I've lived through a situation like this where I founded a company with a co-founder overseas. We had some similarities to your structure in terms of division of labor: sales in the US and development in Europe. We've made it work, but it isn't easy: there's a lot of legal and accounting complexity (cost), and we have had to expend way more energy (cost) in corporate governance, investor communication and financial reporting to make it work.
But the reason reason we did it this way because by having a presence in Europe, we were able to get funding sources and grants within the EU that were looking to create employment opportunities to produce a technology and have a sales footing already established in the target market: the US. I'm not an incorporation expert, but we are incorporated in both countries, with one company being the wholly-owned subsidiary of the parent. I would expect that if you were to follow this approach, the funding will determine what becomes the parent entity - funding determines a lot.
Also, I saw you say "eventually all over the world" and thought "Whoah!!" One market at a time. Localization is far more than language: it's about the market requirements in each target market and unless your product is something universal you have to know the market well to assess fit and make it work in a particular country.
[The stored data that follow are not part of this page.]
Calculated properties

ωB97M-V/SMD//B3LYP-D4 with no outer waters run on aqueous-phase [Ru(C3H4N2)(H2O)5]3+, octahedral, doublet, ligand bound by 1 ring N, protonated at ring N; ligand, in any protonation state: imidazole finished: ligand ring N–Ru Wiberg bond order = 0.57, lowest Ru–H2O bond order (Wiberg) = 0.32, maximum Ru–OH₂ Wiberg bond index = 0.40
ωB97M-V/SMD//B3LYP-D4 with no outer waters run on aqueous-phase [Ru(CH3N5)(OH)(H2O)4]2+, octahedral, doublet, ligand bound by 1 ring N, protonated at ring N; ligand, in any protonation state: 5-aminotetrazolate finished: ligand ring N–Ru Wiberg bond order = 0.49, ruthenium–hydroxo Wiberg bond order (WBO) = 0.80, lowest Ru–H2O bond order (Wiberg) = 0.27, maximum Ru–OH₂ Wiberg bond index = 0.34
formula, system, theory, remark, result
a-InGaZnO4 model prepared by cooling at 270 K/ps, "8 O atoms (those within 4 Å of the defect) at an O vacancy (charge +2; the missing O was bonded to 2 In and 1 Ga; nearest metals Ga at 1.9 Å, In at 2.4 Å, In at 2.6 Å, Ga at 3.5 Å and Ga at 3.5 Å)", r2SCAN meta-GGA, "not checked against measurements; a learned potential made the glass; without the cell's charged background, about 0.2 eV higher per unit of positive charge", mean initial-state O 1s binding-energy shift (relative to the same atoms without the defect) 0.41 eV
amorphous Ga2O3, "11 O atoms (those within 4 Å of the defect) at an O vacancy (charge +2; the missing O was bonded to 3 Ga; nearest metals Ga at 2.2 Å, Ga at 2.3 Å, Ga at 2.7 Å, Ga at 3.3 Å and Ga at 3.8 Å)", r2SCAN meta-GGA, "not checked against measurements; a learned potential made the glass; without the cell's charged background, about 0.2 eV higher per unit of positive charge", mean initial-state O 1s binding-energy shift (relative to the same atoms without the defect) 0.46 eV
amorphous In-Ga-Zn oxide (In:Ga:Zn = 1:1:2), "12 O atoms (those within 4 Å of the defect) at an O vacancy holding one H (charge +1; as H on metal; the missing O was bonded to 1 In, 1 Ga and 1 Zn; nearest metals Ga at 1.6 Å, In at 2.1 Å, Zn at 2.4 Å, Zn at 3.2 Å and Zn at 3.3 Å)", r2SCAN meta-GGA, "not checked against measurements; a learned potential made the glass; without the cell's charged background, about 0.2 eV higher per unit of positive charge", mean initial-state O 1s binding-energy shift (relative to the same atoms without the defect) 0.21 eV
amorphous-phase In2O3, "17 non-hydroxyl O atoms (those within 4 Å of the defect) at an O vacancy holding two H (charge +2; as one H on metal and a hydroxyl; the missing O was bonded to 4 In; nearest metals In at 2.0 Å, In at 2.3 Å, In at 2.4 Å, In at 3.0 Å and In at 3.7 Å)", r2SCAN meta-GGA, "not checked against measurements; a learned potential made the glass; without the cell's charged background, about 0.2 eV higher per unit of positive charge", mean initial-state O 1s binding-energy shift (relative to the same atoms without the defect) 0.06 eV
amorphous InGaZnO_x (In/Ga/Zn molar ratio 4/1/1), "13 O atoms (those within 4 Å of the defect) at an O vacancy (charge +2; the missing O was bonded to 3 In and 1 Zn; nearest metals In at 2.3 Å, In at 2.4 Å, In at 2.4 Å, Zn at 2.7 Å and Ga at 3.6 Å)", r2SCAN meta-GGA, "not checked against measurements; a learned potential made the glass; includes a lasting rearrangement of the glass; without the cell's charged background, about 0.2 eV higher per unit of positive charge", mean initial-state O 1s binding-energy shift (relative to the same atoms without the defect) 0.14 eV
amorphous InGaZnO_x (In/Ga/Zn molar ratio 1/2/1), "12 non-hydroxyl O atoms (those within 4 Å of the defect) at interstitial H (charge -1; as a hydroxyl; nearest metals In at 2.6 Å, Ga at 2.6 Å, In at 2.6 Å, Ga at 2.9 Å and Ga at 3.3 Å)", r2SCAN meta-GGA, "not checked against measurements; a learned potential made the glass; metals trap two of the electrons, and in HSE06 such forms are almost never as stable as charge +1; includes a lasting rearrangement of the glass; without the cell's charged background, about 0.2 eV higher per unit of positive charge", mean initial-state O 1s binding-energy shift (relative to the same atoms without the defect) -0.06 eV
In-Ga-O in the amorphous phase (In:Ga at. ratio 1:2), "17 O atoms (those within 4 Å of the defect) at an O vacancy holding two H (charge 0; as two H on metals; the missing O was bonded to 1 In and 2 Ga; nearest metals Ga at 1.9 Å, In at 2.4 Å, In at 3.1 Å, Ga at 3.3 Å and Ga at 3.4 Å)", r2SCAN meta-GGA, not checked against measurements; a learned potential made the glass; includes a lasting rearrangement of the glass, mean initial-state O 1s binding-energy shift (relative to the same atoms without the defect) -0.10 eV
amorphous InGaZnO_x (In/Ga/Zn molar ratio 1/3/6), "13 O atoms (those within 4 Å of the defect) at an O vacancy (charge 0; the missing O was bonded to 1 In and 2 Zn; nearest metals Zn at 1.6 Å, Zn at 1.7 Å, In at 1.9 Å, Zn at 3.0 Å and Zn at 3.0 Å)", r2SCAN meta-GGA, not checked against measurements; a learned potential made the glass, mean initial-state O 1s binding-energy shift (relative to the same atoms without the defect) 0.03 eV
amorphous Al2O3 on the (001) surface of SnO, model's 61 O atoms bonded to three Al in the amorphous Al2O3 in a stack, PBEsol on HSE06+D3(BJ) geometries, atoms' shifts narrowly missed their lab check; one small model of the interface; includes this model's interface dipole, mean initial-state O 1s binding-energy shift (relative to the mean line inside the SnO) -0.50 eV; lowest initial-state O 1s binding-energy shift (relative to the mean line inside the SnO) -1.45 eV; highest initial-state O 1s binding-energy shift (relative to the mean line inside the SnO) 0.40 eV

Simulation summary

Within B2GP-PLYP-D3(BJ)//ωB97X-D3(BJ), the gas-phase dissociative electron attachment e⁻ + GeMe2Et → GeMeEt⁻ + CH3 (remark: not checked against measurements) is found to have a minimum energy thermochemically required for the reaction at 0 K of 1.50 eV.

the gas-phase dissociation SiHCl3⁻ → SiHCl2 + Cl⁻ was studied in ωB97M-V//ωB97X-D3(BJ) (remark: not checked against measurements), where its dissociation energy at 0 K equals 1.62 eV.

Within r²SCAN+rVV10 with PBEsol's Born charges and ε∞, rutile-phase TiO2 with 1 substitutional Hf on the Ti sublattice per 8-formula-unit supercell (epitaxial (110) film fully strained on a MoO2 substrate, monoclinic Cm, parent rutile axes a ≤ b, monodomain, 0 K, strain held fixed) (remark: this method missed its lab check; for one orientation of the dopants; the cell is polar, so this may be a frozen ferroelectric's response; undoped rutile TiO2 comes out much too soft) is found to have a lowest principal static dielectric constant of 30.9, an intermediate principal static dielectric constant of 72.8 and a highest principal value of the static permittivity tensor of 72.8.

Within HISS, F substituting for C (F(C)) in 4H-silicon carbide (C k-site, spin moment 0 μB at q = +3, 1 μB at q = +2, not the ground-state structure at q = +3 but a metastable one) (remark: one charge is never the lowest (negative U); such barriers missed their lab check, and real ones can be far lower) is found to have a classical h⁺ capture barrier (CCD curve crossing, q_initial = +2) of 0.28 eV.

An O atom (bonded to 2 In, 1 Ga and 1 Zn; 3.86 Å from the defect) at an O vacancy (charge 0; the missing O was bonded to 1 In, 1 Ga and 1 Zn; nearest metals Zn at 1.7 Å, In at 2.0 Å, Ga at 2.6 Å, Zn at 3.2 Å and Ga at 3.6 Å) in amorphous In-Ga-Zn-O (In:Ga:Zn = 1:3:2) was studied in HSE06 on r²SCAN geometries (remark: such values missed their lab check; a learned potential made the glass), where its oxygen-17 quadrupolar coupling C_Q equals -4.03 MHz.

Within scalar-relativistic LDA, an isolated pair of neutral Li and Ge atoms (lowest electronic state found, classical scattering by the repulsive part of the potential, by centre-of-mass energy) (remark: not checked against measurements) is found to have a σMT(E = 100 eV) of 1.65 Å², a σMT(E = 300 eV) of 0.844 Å², a σMT(E = 1000 eV) of 0.334 Å² and a σMT(E = 3000 eV) of 0.127 Å².

the gas-phase dissociation Hdmae → NMe2 + CH2CH2OH (parent molecule: 2-dimethylaminoethanol) was studied in r²SCAN-D4//ωB97X-D3(BJ) (remark: not checked against measurements), where its ΔE_diss(0 K) equals 2.99 eV.

Within r²SCAN+rVV10 with PBEsol's Born charges and ε∞, rutile-phase TiO2 with 4 substitutional Ge on the Ti sublattice per 8-formula-unit supercell (one quasirandom arrangement, zero-stress geometry, space group Cm (No. 8), ideal rutile axis convention a ≤ b, one domain, strain clamped, 0 K) (remark: this method missed its lab check; the cell is polar, so this may be a frozen ferroelectric's response; undoped rutile TiO2 comes out much too soft) is found to have a lowest principal static dielectric constant of 36.1, an intermediate principal static dielectric constant of 39.8 and a highest principal value of the static permittivity tensor of 93.5.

Say you're funded out of Canada. Canadian interests are going to want to see traction in ways they can trust, and that may steer resources away from your target market, which is in California.
Again, I can only share my experience: If incorporating in two countries make sure you have a really, really compelling reason to do so. I have no experience with not-for-profits, so I have no input for you there.
As another poster said, the key is focus early on. I don't know what stage of product/business-readiness you're at, but focus on what's going to get you traction and have an org structure that suits that first if you want to get off the ground.